Dr. S. Compton Smith, however, was not impressed by Gray or the Texas Rangers. In Chile Con Carne, or The Camp and the Field (1857), he wrote "Texas Rangers...were mostly made up of adventurers and vagabonds....The gang of miscreants under the leadership of Mustang Gray were of this description. This party, in cold-blood, murdered almost the entire male population of the rancho of Guadalupe, where not a single weapon, offensive or defensive, could be found! Their only object was plunder!" Dr. Smith was outraged by an incident near Matamoros involving Gray's rangers. Some members of the Corpus Christi Rangers learned of an attack on the Patterson Rogers freight train at Arroyo Colorado. Only William Long Rogers survived, though his throat had been cut. Gray's rangers determined that the culprits were from La Mesa Ranch, about forty-five miles upriver from Matamoros on the Mexican side. Part of the company rode for La Mesa, and the remainder stayed in camp. Those who stayed behind made a particular point of showing themselves frequently in Matamoros wearing distinctive jackets. The other rangers attacked the ranch, burned many houses, and killed numerous men. They then rushed back to camp, exchanged jackets with those who had remained behind, and visited Matamoros. Dr. Smith's indignation was heaped upon Gen. Zachary Taylor, who was unable to identify the participants in the raid because the few witnesses who came forward recognized only the jackets and not the men.
Gray is believed to have been captured during the assault on Monterrey during the Mexican War and may have gained his release by an escape engineered by a Mexican woman, but only legends attest the story. If Gray had been captured at Monterrey, he would have been among the prisoners released under the capitulation terms negotiated by General Taylor.
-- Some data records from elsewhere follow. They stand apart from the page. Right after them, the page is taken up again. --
Relaxed structures: P-3m1 La2O3(0001) on F-43m BAs(110)

5 cells of La2O3(0001) on 4 of BAs(110), with [1-100] along [1-10]; the film is strained by −0.5% and −2.5% in the plane and +2.1% along its normal. The learned potential PET-MAD placed the film on the substrate, for up to three pairs of terminations. DFT then relaxed up to 6 Å on each side of the interface, with the rest of the substrate held and the rest of the film rigid, and the same atoms of each slab alone.

The interface (56 As, 56 B, 30 La and 45 O atoms), relaxed in r2SCAN+rVV10:
187
Lattice="-6.7606 0 0 -3.3803 -9.5609 0 0 0 56" pbc="T T F"
As -6.764 -8.444 7.497
As -3.384 -8.444 7.497
As -6.764 -3.664 7.497
As -3.384 -3.664 7.497
B -8.454 -7.442 8.024
B -5.073 -7.442 8.024
B -5.073 -2.662 8.024
B -1.693 -2.662 8.024
As -8.451 -5.95 9.338
As -5.071 -5.95 9.338
B -6.762 -4.785 9.323
B -3.381 -4.785 9.323
As -5.071 -1.169 9.338
As -1.69 -1.169 9.338
B -3.381 -0.005 9.323
B -0.001 -0.005 9.323
As -6.758 -8.373 11.024
As -3.378 -8.373 11.024
B -8.448 -7.178 11.041
B -5.068 -7.178 11.041
As -6.758 -3.592 11.024
As -3.378 -3.592 11.024
B -5.068 -2.397 11.041
B -1.688 -2.397 11.041
As -8.451 -5.976 12.717
As -5.07 -5.976 12.717
B -6.761 -4.78 12.717
B -3.38 -4.78 12.717
As -5.07 -1.195 12.717
As -1.69 -1.195 12.717
B -3.38 0 12.717
B 0 0 12.717
As -6.761 -8.366 14.407
As -3.38 -8.366 14.407
B -8.451 -7.171 14.407
B -5.07 -7.171 14.407
As -6.761 -3.585 14.407
As -3.38 -3.585 14.407
B -5.07 -2.39 14.407
B -1.69 -2.39 14.407
As -8.451 -5.976 16.097
As -5.07 -5.976 16.097
B -6.761 -4.78 16.097
B -3.38 -4.78 16.097
As -5.07 -1.195 16.097
As -1.69 -1.195 16.097
B -3.38 0 16.097
B 0 0 16.097
As -6.761 -8.366 17.787
As -3.38 -8.366 17.787
B -8.451 -7.171 17.787
B -5.07 -7.171 17.787
As -6.761 -3.585 17.787
As -3.38 -3.585 17.787
B -5.07 -2.39 17.787
B -1.69 -2.39 17.787
As -8.451 -5.976 19.477
As -5.07 -5.976 19.477
B -6.761 -4.78 19.477
B -3.38 -4.78 19.477
As -5.07 -1.195 19.477
As -1.69 -1.195 19.477
B -3.38 0 19.477
B 0 0 19.477
As -6.761 -8.366 21.167
As -3.38 -8.366 21.167
B -8.451 -7.171 21.167
B -5.07 -7.171 21.167
As -6.761 -3.585 21.167
As -3.38 -3.585 21.167
B -5.07 -2.39 21.167
B -1.69 -2.39 21.167
As -8.451 -5.976 22.857
As -5.07 -5.976 22.857
B -6.761 -4.78 22.857
B -3.38 -4.78 22.857
As -5.07 -1.195 22.857
As -1.69 -1.195 22.857
B -3.38 0 22.857
B 0 0 22.857
As -6.761 -8.366 24.548
As -3.38 -8.366 24.548
B -8.451 -7.171 24.548
B -5.07 -7.171 24.548
As -6.761 -3.585 24.548
As -3.38 -3.585 24.548
B -5.07 -2.39 24.548
B -1.69 -2.39 24.548
As -8.445 -5.965 26.221
As -5.081 -5.964 26.224
B -3.38 -4.787 26.217
As -5.069 -1.209 26.231
As -1.694 -1.214 26.249
B -6.762 -0.041 26.195
B -6.765 -4.767 26.265
B -3.383 -0.011 26.254
As -3.382 -8.341 27.847
B -5.079 -7.207 27.845
B -8.45 -7.193 27.851
As -3.39 -3.552 27.931
B -5.095 -2.403 27.906
B -1.665 -2.405 27.95
As -6.772 -8.377 27.962
As -6.751 -3.617 28.02
B -3.406 -5.067 29.221
B -6.777 -0.232 29.197
As -5.052 -6.167 29.636
As -8.493 -6.07 29.596
As -5.113 -1.238 29.631
As -1.698 -1.203 29.705
B -6.797 -9.467 29.762
B -6.731 -4.898 29.759
O -6.817 -8.793 31.039
O -6.659 -4.431 31.107
O -3.224 -3.047 31.949
La -4.563 -8.6 32.221
La -7.771 -6.785 32.44
La -4.438 -4.816 32.389
La -1.01 -2.829 32.42
La -4.358 -1.072 32.534
O -3.28 -6.821 32.692
O -6.65 -0.785 32.696
O -5.794 -6.737 33.73
O -8.257 -8.584 33.929
O -1.72 -4.76 33.906
O -5.427 -3.126 33.87
O -2.334 -0.905 33.855
La -3.016 -6.739 35.362
La -3.106 -2.925 35.449
La -6.475 -0.989 35.37
La -6.487 -8.648 35.466
La -6.507 -4.822 35.455
O -4.165 -8.63 36.009
O -4.204 -4.872 36.051
O -7.641 -2.847 36.101
O -4.296 -1.058 36.128
O -7.652 -6.718 36.197
O -6.47 -8.649 37.918
O -3.09 -6.737 37.918
O -6.47 -4.825 37.918
O -3.09 -2.913 37.918
O -6.47 -1.001 37.918
La -4.238 -8.649 38.601
La -7.619 -6.736 38.601
La -4.239 -4.824 38.601
La -7.619 -2.912 38.601
La -4.238 -1 38.601
O -8.73 -8.651 40.133
O -5.349 -6.739 40.133
O -1.969 -4.827 40.133
O -5.349 -2.915 40.133
O -1.969 -1.002 40.133
La -6.462 -8.648 41.663
La -3.082 -6.736 41.663
La -6.462 -4.824 41.663
La -3.082 -2.911 41.663
La -6.462 -0.999 41.663
O -4.232 -8.649 42.346
O -7.612 -6.736 42.346
O -4.232 -4.824 42.346
O -7.612 -2.912 42.346
O -4.232 -1 42.346
O -6.457 -8.649 44.113
O -3.077 -6.736 44.113
O -6.457 -4.824 44.113
O -3.077 -2.912 44.113
O -6.457 -1 44.113
La -4.229 -8.65 44.809
La -7.609 -6.738 44.809
La -4.229 -4.826 44.809
La -7.609 -2.913 44.809
La -4.229 -1.001 44.809
O -8.701 -8.646 46.336
O -5.32 -6.734 46.336
O -1.94 -4.822 46.336
O -5.32 -2.91 46.336
O -1.94 -0.997 46.336
La -6.414 -8.649 47.894
La -3.034 -6.737 47.894
La -6.414 -4.825 47.894
La -3.034 -2.913 47.894
La -6.414 -1.001 47.894
O -4.177 -8.649 48.561
O -7.557 -6.737 48.561
O -4.177 -4.825 48.561
O -7.557 -2.912 48.561
O -4.177 -1 48.561

The strained slab of P-3m1 La2O3(0001) alone (30 La and 45 O atoms), relaxed in r2SCAN+rVV10:
75
Lattice="-6.7606 0 0 -3.3803 -9.5609 0 0 0 30.24" pbc="T T F"
O -6.536 -8.673 6.721
O -3.155 -6.761 6.723
O -6.536 -4.849 6.726
O -3.156 -2.937 6.719
O -6.537 -1.025 6.722
La -4.305 -8.673 7.371
La -7.684 -6.763 7.374
La -4.303 -4.848 7.372
La -7.686 -2.937 7.372
La -4.305 -1.026 7.371
O -8.762 -8.673 8.912
O -5.383 -6.764 8.914
O -2.006 -4.847 8.914
O -5.38 -2.935 8.913
O -2.003 -1.026 8.913
La -6.483 -8.674 10.436
La -3.104 -6.762 10.436
La -6.484 -4.849 10.437
La -3.103 -2.937 10.436
La -6.483 -1.025 10.436
O -4.251 -8.674 11.123
O -7.632 -6.761 11.122
O -4.252 -4.85 11.123
O -7.631 -2.937 11.123
O -4.251 -1.025 11.124
O -6.475 -8.674 12.91
O -3.095 -6.762 12.91
O -6.475 -4.85 12.91
O -3.095 -2.938 12.91
O -6.475 -1.025 12.91
La -4.244 -8.673 13.594
La -7.624 -6.761 13.594
La -4.244 -4.849 13.594
La -7.624 -2.937 13.594
La -4.244 -1.024 13.594
O -8.735 -8.676 15.125
O -5.354 -6.764 15.125
O -1.974 -4.851 15.125
O -5.354 -2.939 15.125
O -1.974 -1.027 15.125
La -6.467 -8.673 16.655
La -3.087 -6.761 16.655
La -6.467 -4.848 16.655
La -3.087 -2.936 16.655
La -6.467 -1.024 16.655
O -4.237 -8.673 17.338
O -7.617 -6.761 17.338
O -4.237 -4.849 17.338
O -7.617 -2.937 17.338
O -4.237 -1.025 17.338
O -6.463 -8.673 19.105
O -3.082 -6.761 19.105
O -6.463 -4.849 19.105
O -3.082 -2.937 19.105
O -6.463 -1.024 19.105
La -4.234 -8.675 19.801
La -7.615 -6.762 19.801
La -4.234 -4.85 19.801
La -7.615 -2.938 19.801
La -4.234 -1.026 19.801
O -8.706 -8.671 21.328
O -5.325 -6.759 21.328
O -1.945 -4.846 21.328
O -5.325 -2.934 21.328
O -1.945 -1.022 21.328
La -6.419 -8.674 22.887
La -3.039 -6.762 22.887
La -6.419 -4.85 22.887
La -3.039 -2.938 22.887
La -6.419 -1.025 22.887
O -4.182 -8.674 23.553
O -7.562 -6.761 23.553
O -4.182 -4.849 23.553
O -7.562 -2.937 23.553
O -4.182 -1.025 23.553

Relaxed surfaces of W5Si3 (I4/mcm)

Miller indices refer to the conventional cell with roughly a = 9.6 Å, c = 4.9 Å. A slab's termination, or an adsorbate's site, needn't be the most stable one. Unless it was free, the lattice is the bulk crystal's, which may come from another functional.

A (101) slab with O added as an adsorbate (1 O, 12 Si and 20 W atoms), relaxed in r2SCAN with the first 17 atoms held:
33
Lattice="7.2355 0 0 0.8434 7.1861 0 0 0 22.8656" pbc="T T F"
W 1.565 4.222 6.522
Si 2.038 1.758 6.614
Si 5.63 0.731 6.686
Si 3.765 5.471 6.725
W 6.323 5.388 6.803
W 4.273 3.003 7.006
W 1.59 6.823 7.219
W 7.002 2.649 7.64
W 3.534 0.3 8.227
Si 0.62 4.86 8.805
W 2.633 3.34 8.973
W 5.255 4.752 9
Si 1.272 1.147 9.09
W 6.129 0.035 9.248
Si 4.853 2.166 9.478
W 2.672 5.868 9.919
W 7.093 2.818 10.446
Si 4.924 6.525 10.861
W 2.776 1.467 11.139
Si 0.423 0.351 11.27
W 7.165 5.331 11.341
W 4.494 3.944 11.355
Si 1.907 3.812 11.618
W 5.393 1.177 12.074
W 2.74 6.027 12.729
W 0.998 1.826 13.224
W 5.528 5.675 13.321
Si 6.02 3.22 13.474
Si 3.392 0.675 13.647
W 3.479 3.19 13.601
Si 7.72 6.965 13.722
W 0.949 4.531 13.926
O 1.763 2.992 14.799

A (101) slab with O added as an adsorbate (1 O, 12 Si and 20 W atoms), relaxed in r2SCAN with the first 17 atoms held:
33
Lattice="7.2355 0 0 0.8434 7.1861 0 0 0 22.8656" pbc="T T F"
W 1.565 4.222 6.522
Si 2.038 1.758 6.614
Si 5.63 0.731 6.686
Si 3.765 5.471 6.725
W 6.323 5.388 6.803
W 4.273 3.003 7.006
W 1.59 6.823 7.219
W 7.002 2.649 7.64
W 3.534 0.3 8.227
Si 0.62 4.86 8.805
W 2.633 3.34 8.973
W 5.255 4.752 9
Si 1.272 1.147 9.09
W 6.129 0.035 9.248
Si 4.853 2.166 9.478
W 2.672 5.868 9.919
W 7.093 2.818 10.446
Si 4.91 6.534 10.849
W 2.79 1.468 11.131
Si 0.419 0.342 11.275
W 4.474 3.949 11.323
W 7.137 5.355 11.371
Si 1.888 3.827 11.594
W 5.385 1.135 12.129
W 2.776 6.001 12.696
W 1.005 1.81 13.149
Si 6.107 3.279 13.321
W 5.47 5.732 13.322
W 3.458 3.319 13.514
Si 3.302 0.761 13.678
Si 7.759 6.861 13.677
W 0.988 4.422 14.261
O 1.147 4.312 15.956

A (101) slab (12 Si and 20 W atoms), relaxed in HSE06+D4 with the first 17 atoms held:
32
Lattice="7.2355 0 0 0.8434 7.1861 0 0 0 22.8656" pbc="T T F"
W 1.565 4.222 6.522
Si 2.038 1.758 6.614
Si 5.63 0.731 6.686
Si 3.765 5.471 6.725
W 6.323 5.388 6.803
W 4.273 3.003 7.006
W 1.59 6.823 7.219
W 7.002 2.649 7.64
W 3.534 0.3 8.227
Si 0.62 4.86 8.805
W 2.633 3.34 8.973
W 5.255 4.752 9
Si 1.272 1.147 9.09
W 6.129 0.035 9.248
Si 4.853 2.166 9.478
W 2.672 5.868 9.919
W 7.093 2.818 10.446
Si 4.911 6.529 10.861
W 2.795 1.469 11.082
Si 0.413 0.347 11.251
W 4.509 3.938 11.343
W 7.12 5.332 11.364
Si 1.909 3.826 11.524
W 5.39 1.214 12.085
W 2.756 6.044 12.694
W 0.937 1.864 13.097
W 5.501 5.682 13.305
W 3.439 3.295 13.514
Si 3.295 0.771 13.621
Si 6.002 3.217 13.593
Si 7.724 6.937 13.709
W 0.965 4.47 13.78

A (101) slab with O added as an adsorbate (1 O, 12 Si and 20 W atoms), relaxed in HSE06+D4 with the first 17 atoms held:
33
Lattice="7.2355 0 0 0.8434 7.1861 0 0 0 22.8656" pbc="T T F"
W 1.565 4.222 6.522
Si 2.038 1.758 6.614
Si 5.63 0.731 6.686
Si 3.765 5.471 6.725
W 6.323 5.388 6.803
W 4.273 3.003 7.006
W 1.59 6.823 7.219
W 7.002 2.649 7.64
W 3.534 0.3 8.227
Si 0.62 4.86 8.805
W 2.633 3.34 8.973
W 5.255 4.752 9
Si 1.272 1.147 9.09
W 6.129 0.035 9.248
Si 4.853 2.166 9.478
W 2.672 5.868 9.919
W 7.093 2.818 10.446
Si 4.928 6.553 10.821
W 2.796 1.48 11.095
Si 0.393 0.342 11.235
W 4.486 3.955 11.321
W 7.13 5.317 11.336
Si 1.9 3.796 11.618
W 5.359 1.2 12.098
W 2.772 6.033 12.601
W 0.993 1.789 13.07
Si 6.125 3.307 13.331
W 5.46 5.733 13.265
Si 3.296 0.737 13.64
W 3.56 3.234 13.569
Si 7.725 6.862 13.62
W 1.128 4.429 14.001
O 2.452 3.933 15.147

A (101) slab with O added as an adsorbate (1 O, 12 Si and 20 W atoms), relaxed in HSE06+D4 with the first 17 atoms held:
33
Lattice="7.2355 0 0 0.8434 7.1861 0 0 0 22.8656" pbc="T T F"
W 1.565 4.222 6.522
Si 2.038 1.758 6.614
Si 5.63 0.731 6.686
Si 3.765 5.471 6.725
W 6.323 5.388 6.803
W 4.273 3.003 7.006
W 1.59 6.823 7.219
W 7.002 2.649 7.64
W 3.534 0.3 8.227
Si 0.62 4.86 8.805
W 2.633 3.34 8.973
W 5.255 4.752 9
Si 1.272 1.147 9.09
W 6.129 0.035 9.248
Si 4.853 2.166 9.478
W 2.672 5.868 9.919
W 7.093 2.818 10.446
Si 4.922 6.54 10.826
W 2.765 1.473 11.106
Si 0.417 0.34 11.241
W 4.494 3.944 11.326
W 7.145 5.303 11.309
Si 1.912 3.816 11.576
W 5.391 1.187 12.015
W 2.742 6.033 12.691
W 1.001 1.821 13.172
W 5.532 5.67 13.262
Si 6.024 3.214 13.409
W 3.469 3.185 13.543
Si 3.399 0.679 13.587
Si 7.714 6.966 13.663
W 0.957 4.53 13.863
O 1.755 2.988 14.724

Many other stories about him are incorporated in a book by Rev. Jeremiah Clemens. The Corpus Christi Rangers were mustered out of service July 21, 1847, at Camargo. A ballad arose about Mustang Gray and his adventures, and was sometimes used as a lullaby. It was recorded in Andrew Jackson Sowellqv's Rangers and Pioneers of Texas (1884), and begins "There was a noble ranger, / They called him Mustang Gray; / He left his home when but a youth, / Went ranging far away." Gray died of cholera or yellow fever in Camargo, probably in 1848. Judge James O. Luby identified the unmarked grave of Mustang Gray at Rio Grande City during the 1860s, but the exact site is not now known.
Jeremiah Clemens, Mustang Gray, A Romance (Philadelphia: Lippincott, 1858). J. Frank Dobie, Mustang Gray: Fact, Tradition, and Song (Austin: Texas Folklore Society, 1932). John J. Linn, Reminiscences of Fifty Years in Texas (New York: Sadlier, 1883; 2d ed., Austin: Steck, 1935; rpt., Austin: State House, 1986). Andrew Jackson Sowell, Rangers and Pioneers of Texas (San Antonio: Shepard, 1884; rpt., New York: Argosy-Antiquarian, 1964).
The following, adapted from the Chicago Manual of Style, 15th edition, is the preferred citation for this article.Frank Wagner, "GRAY, MABRY B. [MUSTANG]," Handbook of Texas Online (http://www.tshaonline.org/handbook/online/articles/fgr24), accessed May 18, 2013. Published by the Texas State Historical Association.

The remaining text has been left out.